As an adult I find myself more like Joan Didion in the way that I am also plagued with pictures in my mind, but my writing has slowed to a pace my seventeen-year-old self would be horrified of. Though my heart still lies in creative writing I’m a bird who never got free or at least found freedom to be an impossible goal. Though the circumstances of control in my own life have greatly improved, my new cage is quite different. Bigger. It’s the outside world that scares me. I watch the news too much and spend a lot of my time doom scrolling. Digesting what I can of it. Getting angry and scared and perhaps a bit bitter. A different mass shooting what seems like every day. Coral reefs dying. Microplastics in our bloodstreams. Billionaires and their talk of space and colonization that only the extremely wealthy can afford. I wish I could leave it all alone and go back to the barbies and the feeling I got when writing about golden birds. I could pretend I don’t see it, the people begging for money on the streets in the town that I live in. The headlines of Missouri criminalizing the homeless sleeping on public property, so close to where I live. The library in my own town having its funding cut in half. Maybe in a more peaceful world I could build a home for the images running through my mind. Maybe if I was a more peaceful person, I could close my eyes to it. But the fact of the matter is that I am not a peaceful person, and the state of the world in and of itself is not peaceful, and that simple fact claws at me. I write because I wish so badly that I could change the circumstances for others in a way that creative writing cannot help me or anyone else.

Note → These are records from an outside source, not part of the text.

Machine-learning estimates for known or invented materials (not first-principles results)

amorphous As56S32Zn12 oxide by ML-r2SCAN+rVV10 (remark: a learned potential made the glass) => Young's modulus of elasticity 46.2 GPa
glassy Si73Nb27 (density 2.555 g/cm³) by ML-r2SCAN+rVV10 (remark: a learned potential made the glass) => Young's modulus of elasticity 153 GPa
amorphous W54Hf46 oxynitride with 27% N by ML-r2SCAN+rVV10 (remark: a learned potential made the glass) => Young's modulus of elasticity 104 GPa
amorphous Mg40As24P8Si28 by ML-r2SCAN+rVV10 (remark: a learned potential made the glass) => Young's modulus of elasticity 62 GPa
glassy Nb0.93Y0.07O1.19N0.83 by ML-r2SCAN+rVV10 (remark: a learned potential made the glass) => Young's modulus of elasticity 121 GPa
glassy Te70Ge16Se14 by ML-r2SCAN+rVV10 (remark: a learned potential made the glass) => Young's modulus of elasticity 18.3 GPa
glassy Si0.84La0.08Sc0.08O0.68N0.83 by ML-r2SCAN+rVV10 (remark: a learned potential made the glass) => Young's modulus of elasticity 152 GPa
glassy La0.51Hf0.4Si0.09O1.59N0.1 by ML-r2SCAN+rVV10 (remark: a learned potential made the glass) => Young's modulus of elasticity 98 GPa
glassy Al2O3-GeO2 (38.7 mol% GeO2, balance Al2O3) by ML-r2SCAN+rVV10 (remark: a learned potential made the glass) => Young's modulus of elasticity 142 GPa
glassy SiO2-ZrO2-La2O3 (30.7 mol% ZrO2 and 13.6 mol% La2O3, balance SiO2) by ML-r2SCAN+rVV10 (remark: a learned potential made the glass) => Young's modulus of elasticity 84 GPa
glassy Al2O3-HfO2-In2O3-B2O3 (36.1 mol% HfO2, 16.4 mol% In2O3 and 8.2 mol% B2O3, balance Al2O3) by ML-r2SCAN+rVV10 (remark: a learned potential made the glass) => Young's modulus of elasticity 131 GPa
amorphous Hf44Ti35In21 oxide by ML-r2SCAN+rVV10 (remark: a learned potential made the glass) => Young's modulus of elasticity 130 GPa
amorphous Fe44P14Si10Cr32 by ML-r²SCAN (remark: a learned potential made the glass; the modulus is about 15% above a fully relaxed glass's) => Young's modulus of elasticity 144 GPa
glassy Y2O3/Ta2O5-doped HfO2 (9.5 mol% Y2O3 and 9.5 mol% Ta2O5) by ML-r2SCAN+rVV10 (remark: a learned potential made the glass) => Young's modulus of elasticity 137 GPa
glassy SrO-doped Al2O3 (13.1 mol% SrO) by ML-r2SCAN+rVV10 (remark: a learned potential made the glass) => Young's modulus of elasticity 143 GPa
glassy GeO2-In2O3-ZnO (23 mol% ZnO and 21.2 mol% In2O3, balance GeO2) by ML-r2SCAN+rVV10 (remark: a learned potential made the glass) => Young's modulus of elasticity 88 GPa
a-Co81Ta11B8 by ML-r²SCAN (remark: a learned potential made the glass; the modulus is about 15% above a fully relaxed glass's) => Young's modulus of elasticity 166 GPa
glassy Al2O3/Sc2O3-doped SiO2 (10.6 mol% Al2O3 and 7.1 mol% Sc2O3) by ML-r2SCAN+rVV10 (remark: a learned potential made the glass) => Young's modulus of elasticity 74 GPa
a-Fe69P18Si13 by ML-r²SCAN (remark: a learned potential made the glass; the modulus is about 15% above a fully relaxed glass's) => Young's modulus of elasticity 157 GPa
amorphous Mo58Zr36Si6 oxynitride with 20% N by ML-r2SCAN+rVV10 (remark: a learned potential made the glass) => Young's modulus of elasticity 105 GPa
glassy Ge49S32Te19 by ML-r2SCAN+rVV10 (remark: a learned potential made the glass) => Young's modulus of elasticity 31.4 GPa
glassy SiO2-Na2O-GeO2-Al2O3 (29.1 mol% GeO2, 18.2 mol% Na2O and 3 mol% Al2O3, balance SiO2) by ML-r2SCAN+rVV10 (remark: a learned potential made the glass) => Young's modulus of elasticity 54 GPa
glassy Y2O3-ZrO2 (38.9 mol% Y2O3, balance ZrO2) by ML-r2SCAN+rVV10 (remark: a learned potential made the glass) => Young's modulus of elasticity 125 GPa
glassy K2O-Al2O3-Y2O3-Sc2O3 (39 mol% Al2O3, 14 mol% Y2O3 and 6 mol% Sc2O3, balance K2O) by ML-r2SCAN+rVV10 (remark: a learned potential made the glass) => Young's modulus of elasticity 60 GPa
a-Fe58Mo19B15W8 by ML-r²SCAN (remark: a learned potential made the glass; the modulus is about 15% above a fully relaxed glass's) => Young's modulus of elasticity 172 GPa
glassy SnO2-Ga2O3-ZnO (28.4 mol% ZnO and 23.5 mol% Ga2O3, balance SnO2) by ML-r2SCAN+rVV10 (remark: a learned potential made the glass) => Young's modulus of elasticity 120 GPa
glassy Ta2O5-TiO2-PbO (33.3 mol% Ta2O5 and 21.3 mol% PbO, balance TiO2) by ML-r2SCAN+rVV10 (remark: a learned potential made the glass) => Young's modulus of elasticity 81 GPa
glassy Ta2O5-ZrO2-La2O3-TiO2 (19.8 mol% ZrO2, 14.9 mol% TiO2 and 8.3 mol% La2O3, balance Ta2O5) by ML-r2SCAN+rVV10 (remark: a learned potential made the glass) => Young's modulus of elasticity 95 GPa
glassy SnO2-ZnO-WO3 (31 mol% ZnO and 28 mol% WO3, balance SnO2) by ML-r2SCAN+rVV10 (remark: a learned potential made the glass) => Young's modulus of elasticity 85 GPa
glassy Sn51N33H16 (density 2.564 g/cm³) by ML-r2SCAN+rVV10 (remark: a learned potential made the glass) => Young's modulus of elasticity 99 GPa
amorphous Fe65Ga35 oxide by ML-r2SCAN+rVV10 (remark: a learned potential made the glass) => Young's modulus of elasticity 103 GPa
amorphous Ti48Co36Al11Ta5 by ML-r²SCAN (remark: a learned potential made the glass; the modulus is about 15% above a fully relaxed glass's) => Young's modulus of elasticity 122 GPa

Surrogate-model predictions for materials that may not exist (not first-principles results):

Q: What does an ML model of a dielectric-dependent hybrid+SOC give for a β-Al0.5Ga1.5O3/β-Al0.25In0.25Ga1.5O3 heterostructure grown on β-AlGaO3(−201) (remark: this method failed a lab check)?
A: The electron barrier from the first layer into the second is -0.3 eV.

Task: estimate the ML model of a dielectric-dependent hybrid+SOC result for a LaScO3/LaGa0.5Sc0.5O3 heterostructure grown on KTaO3(001) (remark: this method failed a lab check).
Answer: electron barrier from the first layer into the second 0.3 eV

Q: What does an ML model of a dielectric-dependent hybrid+SOC give for a β-Al1.25Ga0.75O3/β-Al0.5In0.25Ga1.25O3 heterostructure grown on β-Al0.5In0.25Ga1.25O3(010) (remark: this method failed a lab check)?
A: The electron barrier from the first layer into the second is -1.0 eV.

Task: estimate the ML model of a dielectric-dependent hybrid+SOC result for a Ca0.5Pb0.5Zr0.25Hf0.75O3/CaSnO3 heterostructure grown on SrZrO3(001) (remark: this method failed a lab check).
Answer: electron barrier from the first layer into the second -1.7 eV

Task: estimate the ML model of a dielectric-dependent hybrid+SOC result for SrHf0.5Ge0.5O3/Y0.5Bi0.5Al0.25Sc0.75O3 on KNbO3(001) (remark: this method failed a lab check).
Answer: electron barrier from the first layer into the second -1.3 eV

Q: What does an ML model of a dielectric-dependent hybrid+SOC give for a β-Al0.75Ga1.25O3/β-AlGaO3 heterostructure grown on β-AlIn0.25Ga0.75O3(001) (remark: this method failed a lab check)?
A: The electron barrier from the first layer into the second is 0.3 eV.

Task: estimate the ML model of a dielectric-dependent hybrid+SOC result for a NaTaO3/Ba0.5Pb0.5TiO3 heterostructure grown on La0.5Bi0.5Al0.25Sc0.75O3(001) (remark: this method failed a lab check).
Answer: electron barrier from the first layer into the second -0.6 eV

Q: What does an ML model of a dielectric-dependent hybrid+SOC give for a β-Al0.5Ga1.5O3/β-LuGaO3 heterostructure grown on β-Al0.5Ga1.5O3(−201) (remark: this method failed a lab check)?
A: The electron barrier from the first layer into the second is 0.6 eV.

Q: What does an ML model of a dielectric-dependent hybrid+SOC give for BaHf0.75Ge0.25O3/AgTaO3 on K0.5Ag0.5TaO3(001) (remark: this method failed a lab check)?
A: The electron barrier from the first layer into the second is -1.9 eV.

Task: estimate the ML model of a dielectric-dependent hybrid+SOC result for SrSnO3/KTaO3 on KNbO3(001) (remark: this method failed a lab check).
Answer: electron barrier from the first layer into the second -0.3 eV

Q: What does an ML model of a dielectric-dependent hybrid+SOC give for a β-AlGaO3/β-In0.25Ga1.75O3 heterostructure grown on β-Al0.5Ga1.5O3(001) (remark: this method failed a lab check)?
A: The electron barrier from the first layer into the second is -1.1 eV.

Task: estimate the ML model of a dielectric-dependent hybrid+SOC result for a β-Al0.75In0.25GaO3/β-Al1.25Ga0.75O3 heterostructure grown on β-Al0.75Ga1.25O3(−201) (remark: this method failed a lab check).
Answer: electron barrier from the first layer into the second 0.6 eV

Task: estimate the ML model of a dielectric-dependent hybrid+SOC result for a SrZrO3/YInO3 heterostructure grown on NdGaO3(001) (remark: this method failed a lab check).
Answer: electron barrier from the first layer into the second -0.2 eV

Q: What does an ML model of a dielectric-dependent hybrid+SOC give for a SrZr0.75Sn0.25O3/La0.5Bi0.5Al0.25In0.75O3 heterostructure grown on Ba0.5Pb0.5TiO3(001) (remark: this method failed a lab check)?
A: The electron barrier from the first layer into the second is -1.1 eV.

Task: estimate the ML model of a dielectric-dependent hybrid+SOC result for a Ba0.5Ca0.5Hf0.25Ti0.75O3/KTaO3 heterostructure grown on SrTiO3(001) (remark: this method failed a lab check).
Answer: electron barrier from the first layer into the second -0.1 eV

Task: estimate the ML model of a dielectric-dependent hybrid+SOC result for a BaTiO3/BaHf0.5Sn0.5O3 heterostructure grown on PbSnO3(001) (remark: this method failed a lab check).
Answer: electron barrier from the first layer into the second 2.9 eV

Maybe you think that is a fools errand, but as it stands right now journalism is the only path for me. I write because I care so much for the world around me and when I look around or talk to people it seems like no one is listening and if they are they don’t see what the big deal is. What do you mean? We are all going to die. “We’re all going to die anyways, what is your point? Why are you being so grim?” Don’t you see what we stand to lose? The art and the culture. Children aren’t laughing in the streets anymore. What happened to us? What happened? What happened? What happened? We need a liberator? We can figure out how to liberate ourselves if you just realize there is a problem. There is a problem. There is a problem. There is a problem. I find myself so often wanting to grab people by the shoulders and shake them. Screaming “listen to me listen to me listen to me.” “Humanity has always been this way,” people say to me. “You’re lying to yourself.” As the whole yes, maybe, I’m not sure that’s such a long existence. People have found a way to make it work. I write because I have so many questions. I write because I am not helpless, naïve maybe? I write because there is a better way. I write because there are things I wish to change. I write because I can’t do that single handedly.